> **Page text**:
Garniture of three very large ‘Pembroke Ewers’ Swansea style, c. 1820
Magnificent garniture of three ‘Pembroke Ewers’, of considerable size, superbly painted with flower groups, the bodies embellished in ornate gilding, the handles with unique satyr mask terminals and thick gilding.
Coalport, or perhaps Swansea
Condition: some minor wear to gilt, one handle broken & re-stuck (excellent invisible repair)
ref. Godden- Minton- pl.111 for Minton examples, p56 for the early Minton pattern book listing reprinted.
This shape appears in the early Minton pattern book, which was compiled around 1835 but include the designs made from 1824 onwards. However, the Minton ewers are small; our ewers are vastly larger, and have a multitude of details which differ to the Minton examples.
The mask terminals at the base of each handle are one unique aspect of these ewers, as it is a far more expressive ‘goatman’ than the usual English versions. The small details of the flutes along the top, and the moulding to the handles are also unseen in the examples by other known makers.
Daniel also created similar vases, but once again his designs differed. Nance included some examples of Minton/Daniel in his ‘Swansea’ book, attributed to Swansea by mistake.
However, both Minton and Daniel, as well as a host of other makers, freely copied Swansea (and Nantgarw) shapes once they had disappeared from the fine porcelain retail scene in the early 1820’s. The question is, what were they copying?
A thorough examination of these ewers reveals many characteristics in common with marked Swansea pieces. In particular, the Swansea paste known as ‘duck egg’ is a good harmony, and transmitted light gives a glow of blue/green translucency in all parts of the body. This colour is the perfect match to comparable pieces in the Rosenberg Reference Library in Geelong, while both Minton and Daniel porcelain doesn’t show this tone in any pieces tested. Coalport, however, can be this colour.
Our speculation is these are Swansea products, perhaps London decorated, and were quite limited in production, hence being ‘unrecorded’. The decoration has a lot in common with the London workshops of the 1820’s, who were always eager to secure Swansea blanks to decorate when they could. Perhaps these were ‘trial’ pieces that were never mass-produced, and sold when the factory stores were cleaned out after they closed.

> **Exercise instructions**:
**a)** List every porcelain maker or factory named in the text on the Pembroke Ewers, giving each name once.
**b)** According to the text on the Pembroke Ewers, around what year was the early Minton pattern book compiled?

> **Extracted records**:

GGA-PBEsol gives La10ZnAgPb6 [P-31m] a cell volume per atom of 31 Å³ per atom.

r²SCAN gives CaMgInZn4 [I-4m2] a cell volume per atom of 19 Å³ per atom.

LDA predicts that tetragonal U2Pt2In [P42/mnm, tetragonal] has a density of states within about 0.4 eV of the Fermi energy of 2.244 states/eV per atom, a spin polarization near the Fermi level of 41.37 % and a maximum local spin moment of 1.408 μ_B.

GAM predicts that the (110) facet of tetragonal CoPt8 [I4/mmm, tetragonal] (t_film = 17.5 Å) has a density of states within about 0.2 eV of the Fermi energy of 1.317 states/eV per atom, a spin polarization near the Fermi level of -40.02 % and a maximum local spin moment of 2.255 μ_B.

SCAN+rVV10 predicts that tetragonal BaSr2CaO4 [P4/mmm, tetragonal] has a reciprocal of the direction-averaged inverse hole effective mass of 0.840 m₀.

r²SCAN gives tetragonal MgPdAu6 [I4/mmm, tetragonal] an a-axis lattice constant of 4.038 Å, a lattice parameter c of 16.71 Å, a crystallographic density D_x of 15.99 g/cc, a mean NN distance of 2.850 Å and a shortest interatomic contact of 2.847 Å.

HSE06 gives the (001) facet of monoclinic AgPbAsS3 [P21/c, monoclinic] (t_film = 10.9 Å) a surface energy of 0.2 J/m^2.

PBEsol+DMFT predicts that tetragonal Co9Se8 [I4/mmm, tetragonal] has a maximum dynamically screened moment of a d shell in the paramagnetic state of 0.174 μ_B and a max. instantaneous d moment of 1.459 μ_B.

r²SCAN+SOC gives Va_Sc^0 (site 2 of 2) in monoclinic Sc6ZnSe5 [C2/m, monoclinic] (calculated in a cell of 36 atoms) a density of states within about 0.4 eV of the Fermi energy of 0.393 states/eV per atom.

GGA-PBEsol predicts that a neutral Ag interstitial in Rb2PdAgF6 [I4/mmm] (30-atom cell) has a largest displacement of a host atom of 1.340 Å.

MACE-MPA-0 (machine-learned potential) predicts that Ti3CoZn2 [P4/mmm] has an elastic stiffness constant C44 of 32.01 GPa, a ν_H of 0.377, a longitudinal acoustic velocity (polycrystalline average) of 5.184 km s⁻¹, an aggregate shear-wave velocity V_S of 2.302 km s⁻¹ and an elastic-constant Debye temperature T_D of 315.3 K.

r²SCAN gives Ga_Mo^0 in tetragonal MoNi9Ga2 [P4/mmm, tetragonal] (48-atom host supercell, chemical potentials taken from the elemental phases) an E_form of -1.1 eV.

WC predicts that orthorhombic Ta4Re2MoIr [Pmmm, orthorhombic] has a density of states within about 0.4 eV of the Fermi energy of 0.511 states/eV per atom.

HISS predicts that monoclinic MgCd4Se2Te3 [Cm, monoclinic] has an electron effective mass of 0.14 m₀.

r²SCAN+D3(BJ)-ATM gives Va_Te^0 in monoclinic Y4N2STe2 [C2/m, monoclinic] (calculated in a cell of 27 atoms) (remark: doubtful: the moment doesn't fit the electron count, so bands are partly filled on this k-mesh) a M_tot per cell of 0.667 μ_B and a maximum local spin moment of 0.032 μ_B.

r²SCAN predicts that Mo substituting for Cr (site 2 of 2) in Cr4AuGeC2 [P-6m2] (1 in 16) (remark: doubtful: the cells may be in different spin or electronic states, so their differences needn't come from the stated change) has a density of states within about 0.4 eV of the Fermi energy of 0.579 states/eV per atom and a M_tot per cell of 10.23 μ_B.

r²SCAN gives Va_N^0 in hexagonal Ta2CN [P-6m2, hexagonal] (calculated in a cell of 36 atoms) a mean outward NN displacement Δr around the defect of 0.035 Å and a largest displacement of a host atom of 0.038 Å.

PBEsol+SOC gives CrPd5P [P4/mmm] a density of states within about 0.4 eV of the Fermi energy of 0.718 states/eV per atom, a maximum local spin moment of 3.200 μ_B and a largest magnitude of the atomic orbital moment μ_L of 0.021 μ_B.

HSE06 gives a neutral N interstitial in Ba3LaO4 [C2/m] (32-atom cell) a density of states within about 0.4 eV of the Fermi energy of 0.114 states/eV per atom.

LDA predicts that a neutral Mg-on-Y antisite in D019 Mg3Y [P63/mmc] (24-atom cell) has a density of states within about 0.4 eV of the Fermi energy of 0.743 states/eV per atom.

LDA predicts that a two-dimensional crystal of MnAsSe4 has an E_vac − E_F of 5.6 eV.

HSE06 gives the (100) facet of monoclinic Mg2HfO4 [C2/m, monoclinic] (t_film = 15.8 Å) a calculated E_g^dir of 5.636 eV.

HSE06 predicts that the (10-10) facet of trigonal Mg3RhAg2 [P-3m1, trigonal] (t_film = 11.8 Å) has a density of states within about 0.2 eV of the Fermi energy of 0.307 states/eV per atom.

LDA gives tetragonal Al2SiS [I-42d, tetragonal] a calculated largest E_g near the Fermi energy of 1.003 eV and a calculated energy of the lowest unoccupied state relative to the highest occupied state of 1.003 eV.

> **Task-by-task solutions**:
**a)**
- Swansea
- Coalport
- Minton
- Daniel
- Nantgarw

**b)** Around 1835.